◆ **WHAT YOU HAVE TO DO**:
The required output is a copy of each line in the material below that includes "lattice".

◆ **THE DATA**:

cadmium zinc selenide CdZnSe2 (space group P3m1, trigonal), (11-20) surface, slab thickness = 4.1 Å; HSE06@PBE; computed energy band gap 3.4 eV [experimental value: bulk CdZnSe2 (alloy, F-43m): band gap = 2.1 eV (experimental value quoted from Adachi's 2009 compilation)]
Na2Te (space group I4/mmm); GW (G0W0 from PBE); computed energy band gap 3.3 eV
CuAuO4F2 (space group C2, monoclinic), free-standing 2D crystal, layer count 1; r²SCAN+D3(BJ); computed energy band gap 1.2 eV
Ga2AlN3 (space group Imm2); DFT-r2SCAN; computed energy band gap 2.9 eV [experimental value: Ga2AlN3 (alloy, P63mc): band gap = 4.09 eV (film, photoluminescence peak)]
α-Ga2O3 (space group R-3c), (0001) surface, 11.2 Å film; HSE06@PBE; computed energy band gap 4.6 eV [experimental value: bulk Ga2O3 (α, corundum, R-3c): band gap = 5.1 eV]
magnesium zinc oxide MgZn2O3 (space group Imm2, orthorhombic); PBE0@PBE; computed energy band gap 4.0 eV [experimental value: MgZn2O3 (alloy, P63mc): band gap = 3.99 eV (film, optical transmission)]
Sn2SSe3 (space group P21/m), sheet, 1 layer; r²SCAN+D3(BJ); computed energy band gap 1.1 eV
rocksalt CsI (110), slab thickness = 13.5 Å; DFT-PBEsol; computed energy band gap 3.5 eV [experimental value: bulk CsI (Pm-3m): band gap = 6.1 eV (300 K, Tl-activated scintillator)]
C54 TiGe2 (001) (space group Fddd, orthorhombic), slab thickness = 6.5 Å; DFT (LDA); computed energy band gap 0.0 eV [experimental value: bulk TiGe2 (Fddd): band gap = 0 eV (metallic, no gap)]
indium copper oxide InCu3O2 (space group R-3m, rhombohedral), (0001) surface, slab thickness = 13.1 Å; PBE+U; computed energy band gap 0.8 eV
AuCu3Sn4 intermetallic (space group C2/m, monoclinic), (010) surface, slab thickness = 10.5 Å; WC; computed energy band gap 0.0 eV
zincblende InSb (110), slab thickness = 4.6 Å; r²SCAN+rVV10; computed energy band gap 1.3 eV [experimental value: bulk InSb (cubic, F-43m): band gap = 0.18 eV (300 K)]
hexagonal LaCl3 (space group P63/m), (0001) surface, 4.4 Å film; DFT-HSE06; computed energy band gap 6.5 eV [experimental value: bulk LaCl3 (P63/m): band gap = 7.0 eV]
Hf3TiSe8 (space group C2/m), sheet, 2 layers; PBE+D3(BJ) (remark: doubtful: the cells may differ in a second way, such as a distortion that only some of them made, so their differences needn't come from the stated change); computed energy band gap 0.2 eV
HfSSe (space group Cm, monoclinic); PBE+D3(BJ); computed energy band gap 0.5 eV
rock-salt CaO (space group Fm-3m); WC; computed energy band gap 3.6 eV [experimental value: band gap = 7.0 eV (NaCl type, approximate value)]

* * *

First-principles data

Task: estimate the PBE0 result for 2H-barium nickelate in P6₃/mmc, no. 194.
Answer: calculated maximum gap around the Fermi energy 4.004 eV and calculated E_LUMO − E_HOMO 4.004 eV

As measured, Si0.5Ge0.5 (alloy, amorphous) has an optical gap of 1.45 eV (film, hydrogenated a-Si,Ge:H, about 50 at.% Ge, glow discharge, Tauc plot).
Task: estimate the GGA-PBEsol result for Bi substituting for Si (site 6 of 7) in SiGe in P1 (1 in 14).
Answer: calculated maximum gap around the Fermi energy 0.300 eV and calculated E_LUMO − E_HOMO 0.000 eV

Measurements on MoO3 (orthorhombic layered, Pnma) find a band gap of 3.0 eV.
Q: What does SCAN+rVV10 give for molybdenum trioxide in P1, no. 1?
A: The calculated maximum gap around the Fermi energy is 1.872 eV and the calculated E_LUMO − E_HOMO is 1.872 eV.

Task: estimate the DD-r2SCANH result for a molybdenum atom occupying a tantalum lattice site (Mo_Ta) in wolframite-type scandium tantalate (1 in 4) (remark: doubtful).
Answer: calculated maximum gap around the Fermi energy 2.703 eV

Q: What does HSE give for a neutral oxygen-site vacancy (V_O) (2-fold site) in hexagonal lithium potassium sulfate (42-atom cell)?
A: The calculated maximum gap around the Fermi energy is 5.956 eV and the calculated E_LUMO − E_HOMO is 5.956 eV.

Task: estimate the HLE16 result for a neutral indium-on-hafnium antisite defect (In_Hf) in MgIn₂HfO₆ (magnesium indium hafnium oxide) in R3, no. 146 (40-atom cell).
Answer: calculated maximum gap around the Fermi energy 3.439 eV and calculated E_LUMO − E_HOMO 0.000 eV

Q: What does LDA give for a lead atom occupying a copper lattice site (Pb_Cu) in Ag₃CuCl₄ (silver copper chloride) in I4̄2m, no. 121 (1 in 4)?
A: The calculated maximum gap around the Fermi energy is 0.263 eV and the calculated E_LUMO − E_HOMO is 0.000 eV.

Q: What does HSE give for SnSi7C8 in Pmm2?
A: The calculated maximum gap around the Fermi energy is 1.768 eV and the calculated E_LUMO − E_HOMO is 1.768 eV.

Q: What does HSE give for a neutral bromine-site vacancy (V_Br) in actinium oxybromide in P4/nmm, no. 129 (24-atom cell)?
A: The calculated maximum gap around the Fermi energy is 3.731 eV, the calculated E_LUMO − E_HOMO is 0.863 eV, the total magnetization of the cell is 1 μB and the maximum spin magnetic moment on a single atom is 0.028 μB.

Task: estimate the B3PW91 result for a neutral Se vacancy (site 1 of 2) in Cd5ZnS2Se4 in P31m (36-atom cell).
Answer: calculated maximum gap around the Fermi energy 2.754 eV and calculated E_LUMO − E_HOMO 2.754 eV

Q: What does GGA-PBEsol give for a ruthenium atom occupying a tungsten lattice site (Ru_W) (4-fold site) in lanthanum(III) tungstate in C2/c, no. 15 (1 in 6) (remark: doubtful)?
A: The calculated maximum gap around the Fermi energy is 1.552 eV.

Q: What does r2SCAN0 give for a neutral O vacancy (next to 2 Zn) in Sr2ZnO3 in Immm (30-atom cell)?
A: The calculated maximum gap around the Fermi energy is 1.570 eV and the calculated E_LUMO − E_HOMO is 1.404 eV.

...

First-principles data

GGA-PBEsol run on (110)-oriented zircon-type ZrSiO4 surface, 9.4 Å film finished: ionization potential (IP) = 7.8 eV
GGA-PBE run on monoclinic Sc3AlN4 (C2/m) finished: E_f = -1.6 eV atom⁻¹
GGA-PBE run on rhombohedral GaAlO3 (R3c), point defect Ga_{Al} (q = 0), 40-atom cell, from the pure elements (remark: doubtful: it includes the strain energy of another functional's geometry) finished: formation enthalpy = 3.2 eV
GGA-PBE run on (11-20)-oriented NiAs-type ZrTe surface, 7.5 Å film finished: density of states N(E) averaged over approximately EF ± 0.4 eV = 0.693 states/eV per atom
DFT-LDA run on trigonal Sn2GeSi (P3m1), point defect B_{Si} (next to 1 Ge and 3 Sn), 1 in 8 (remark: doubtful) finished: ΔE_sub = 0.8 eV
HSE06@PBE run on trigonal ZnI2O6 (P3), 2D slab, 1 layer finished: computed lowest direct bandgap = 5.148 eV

◆ **YOUR SOLUTION**:
Task: estimate the DD-r2SCANH result for a molybdenum atom occupying a tantalum lattice site (Mo_Ta) in wolframite-type scandium tantalate (1 in 4) (remark: doubtful).
Q: What does LDA give for a lead atom occupying a copper lattice site (Pb_Cu) in Ag₃CuCl₄ (silver copper chloride) in I4̄2m, no. 121 (1 in 4)?
Q: What does GGA-PBEsol give for a ruthenium atom occupying a tungsten lattice site (Ru_W) (4-fold site) in lanthanum(III) tungstate in C2/c, no. 15 (1 in 6) (remark: doubtful)?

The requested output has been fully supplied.